On Finite Element Methods for 2nd order (semi–) periodic Eigenvalue Problems

We deal with a class of elliptic eigenvalue problems (EVPs) on a rectangle Ω ⊂ R^2 , with periodic or semi–periodic boundary conditions (BCs) on ∂Ω. First, for both types of EVPs, we pass to a proper variational formulation which is shown to fit into the general framework of abstract EVPs for symmetric, bounded, strongly coercive bilinear forms in Hilbert spaces, see, e.g., [13, §6.2]. Next, we consider finite element methods (FEMs) without and with numerical quadrature. The aim of the paper is to show that well–known error estimates, established for the finite element approximation of elliptic EVPs with classical BCs, hold for the present types of EVPs too. Some attention is also paid to the computational aspects of the resulting algebraic EVP. Finally, the analysis is illustrated by two non-trivial numerical examples, the exact eigenpairs of which can be determined.
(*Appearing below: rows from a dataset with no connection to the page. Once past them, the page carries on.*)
At the r2SCAN level, La3CoZn (C2/m) shows a ΔHf of -0.1 eV per atom. At the r2SCAN level, the (100) facet of Fe3Zn10 (Fmm2) shows an E_surf of 1.3 J m-2. At the r2SCAN with independent particles and HSE06's gap, at 589 nm level, ordered ZnSe0.2S0.8 (I-4) shows an optical birefringence at λ = 589 nm (provided ħω is below the direct bandgap) of 0.001 and a n at 589 nm (for ħω < direct Eg) of 2.42. According to G0W0 with spin-orbit coupling, Zn2Si2As3P (C2) has a computed E_gap of 1.9 eV. According to self-consistent phonons (a learned potential corrected by r2SCAN, on DFT's structure as the potential relaxed it when warm), Li13Ag3 (Pm-3m) (temperature: 300) has a lowest static phonon frequency in the supercell at 300 K (SCPH, r2SCAN-corrected potential) of 20 1/cm, a static ω of the softest cell-doubling phonon (T = 300 K, SCPH, r²SCAN-corrected ML potential) of 27 1/cm, a static frequency of the lowest Γ-point optical phonon at 300 K from SCPH with an r2SCAN-corrected potential of 20 1/cm, an anharmonicity score σ^A with quantum zero-point fluctuations at 300 K from SCPH using an r2SCAN-corrected machine-learned potential of 0.34, a volume at 300 K from SCPH with an r2SCAN-corrected machine-learned potential of 18.24 Å³ per atom and a vibrational free energy at 300 K from SCPH with an r2SCAN-corrected potential of -7.4 meV per atom. At the PBEsol level, Ti2NbBi (P42/mmc) (wavelength: 633, thickness: 10) shows a b* component in CIE L*a*b* color space of 0.0, a C* value in CIELAB colour space of 3, an α_sol (flat surface) of 41 %, a visible light transmission (VLT) at 10 nm film thickness of 22 %, a hyperbolic bandwidth of 0.00 eV and a polarization-dependent reflectance difference (633 nm) of 7 points. According to AMSET without the carriers' screening of phonons (r2SCAN's bands fitted to HSE06's, with spin-orbit coupling), Na3TeF (Pm-3m) has a POP share of the total hole scattering rate at 900 K (pure crystal) of 96 %, a thermoelectric power factor (PF) anisotropy ratio, best/worst axis, with hole doping optimized for the best axis (AMSET, T = 900 K) of 1.0, a (S²σ)_max for hole doping along the highest-PF axis (AMSET, T = 900 K) of 12.0 μW/(cm K²), a p-type conductivity at p = 10¹⁹ cm⁻³ and 900 K (AMSET) of 2 S/cm and a μp from AMSET at 900 K and 10¹⁹ holes/cm³ of 1 cm²/(V s). According to r2SCAN, ordered Mg0.8Zn0.2S (R3m) has a crystal density of 2.43 g cm⁻³, an E_hull (compound itself excluded from the hull) of 35 meV per atom and an atomisation energy per atom of 3.81 eV per atom. At the r2SCAN level, TaVO5 (Pnma) shows an electronic dielectric permittivity εel (r2SCAN meta-GGA) of 4.39. At the r2SCAN+rVV10 level, Fe2Zn3 (I4/mmm) shows a computed E_gap of 0.0 eV. At the r2SCAN level, the (10-4) facet of Sc6TeSe2 (P2_1/c) shows an E_surf of 0.8 J m-2. According to r2SCAN, the (10-1) surface of Ni7PdSi8 (P-1) (no spin) has an E_surf of 1.8 J m-2. According to r2SCAN, Sc4SiS2 (Cmcm) has a net magnetic moment μ of 0.0 μB/atom. According to r2SCAN, the (001) facet of Rb2BaNb2O7 (C2/m) has an E_surf of 0.2 J m-2. At the DD-RSH-CAM with spin-orbit coupling level, BiZrO4 (P-1) shows a computed DD-RSH-CAM direct–fundamental gap difference Eg,dir − Eg of 0.00 eV. According to r2SCANh, Cu2InGaS4 (I-42m) has a high-frequency dielectric constant ε∞ of 6.82, a frequency of the lowest-lying optic mode at the zone centre of 75 1/cm and a highest zone-centre phonon wavenumber with the longitudinal-optical (LO) correction of 373 1/cm.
EAM (force field) predicts that PtAu [R-3m, rhombohedral] has a Debye temperature Θ<sub>D</sub> from the average sound velocity of 201.7 K.
DFT-PBE gives TaGe [P6<sub>3</sub>/mmc, hexagonal] (remark: without LO-TO splitting) a top zone-centre optical mode of 290 cm^-1.
r²SCAN+D4 predicts that CuTe<sub>2</sub>Cl [P2<sub>1</sub>/c, monoclinic] has a conduction-band effective mass of 0.57 m_e.
DFT-PBEsol gives BaCaNI [Pmm2, orthorhombic] (pressurized to 4 GPa) a cell volume per atom of 29 Å³ per atom.
DFT-PBE predicts that TiPtSiGe [Pmc2<sub>1</sub>, orthorhombic] (+1.5% (001) biaxial strain) has a cell volume per atom of 17 Å³ per atom.
DFT-PBEsol predicts that δ-tungsten mononitride [P-6m2, hexagonal] (+3.6% [11-20]/[0001] shear strain) has an average nearest-neighbor distance of 2.152 angstrom, a shortest N nearest-neighbour distance of 2.152 angstrom and a first-shell N bond distance (max.) of 2.220 angstrom.
TPSS gives cesium hexachlororuthenate(IV) [Fm-3m, cubic] (ε_[001] = +1.5%, uniaxial) a net magnetization of 0.2 μB per atom.
DFT (LDA) predicts that HfMoN<sub>2</sub> [P-6m2, hexagonal] has a calculated density of 12.15 g/cc, an average nearest-neighbor distance of 2.165 angstrom, a unit-cell edge length a of 2.955 angstrom, a cell length c of 5.467 angstrom and an average distance from the Mo site to its 6 nearest neighbors of 2.143 angstrom.
DFT-PBE gives V<sub>2</sub>NbMoO<sub>8</sub> [Cmmm, orthorhombic] (+1% (100) biaxial strain) a DOS within ~0.4 eV of E<sub>F</sub> of 0.515 states/eV per atom, a spin polarisation of the electronic states near the Fermi level of 63.76 %, a largest on-site spin moment of 1.467 μB, a strain energy of 2.981 meV atom⁻¹ and an average in-plane normal stress (+ tensile, − compressive) of 4.412 GPa.
PET-OMat-S (machine-learned potential) predicts that Co<sub>3</sub>PdSi<sub>4</sub> [R3, rhombohedral] has an incompressibility of 199 GPa.
RPBE+D3 gives a sheet of bismuth telluride (uniaxial strain of +2% parallel to the shortest primitive vector) an ionization potential of 5.3 eV.
PET-OMat-S (machine-learned potential) gives SnSi11 [P-4m2] (+2% biaxial strain in the (001) plane) (remark: without LO-TO splitting) a top zone-centre optical mode of 480 cm^-1.
EAM (force field) predicts that CoAg<sub>2</sub>Cu [Pmm2, orthorhombic] (-3% (001) biaxial strain) has a strain energy of 12.95 meV atom⁻¹ and an average in-plane normal stress (+ tensile, − compressive) of -4.760 GPa.
DFT-PBEsol gives Al4P3As [I-42m] a unit-cell edge length a of 5.522 angstrom, a cell length c of 11.04 angstrom, a calculated density of 2.720 g/cc, an average nearest-neighbor distance of 2.380 angstrom, a shortest P nearest-neighbour distance of 2.368 angstrom and a first-shell P bond distance (max.) of 2.378 angstrom.
DFT (r2SCAN) gives wurtzite gallium antimonide a theoretical smallest valence-to-conduction band gap at the same k-point of 0.388 eV. When GaSb (P63mc) is measured, the band gap is 0.84 eV (nanostructure, monochromated valence EELS onset).
SevenNet-l3i5 (machine-learned potential) gives ThTc2Si2 [I4/mmm] (-1.6% biaxial strain in the (001) plane) a lowest zone-centre optic mode frequency (negative when imaginary) of 59.67 cm^-1.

Some Computational Aspects of the Consistent Mass Finite Element Method for a (semi-)periodic Eigenvalue Problem

We consider a model eigenvalue problem (EVP) in 1D, with periodic or semi–periodic boundary conditions (BCs). The discretization of this type of EVP by consistent mass finite element methods (FEMs) leads to the generalized matrix EVP Kc = λ M c, where K and M are real, symmetric matrices, with a certain (skew–)circulant structure. In this paper we fix our attention to the use of a quadratic FE–mesh. Explicit expressions for the eigenvalues of the resulting algebraic EVP are established. This leads to an explicit form for the approximation error in terms of the mesh parameter, which confirms the theoretical error estimates, obtained in [2].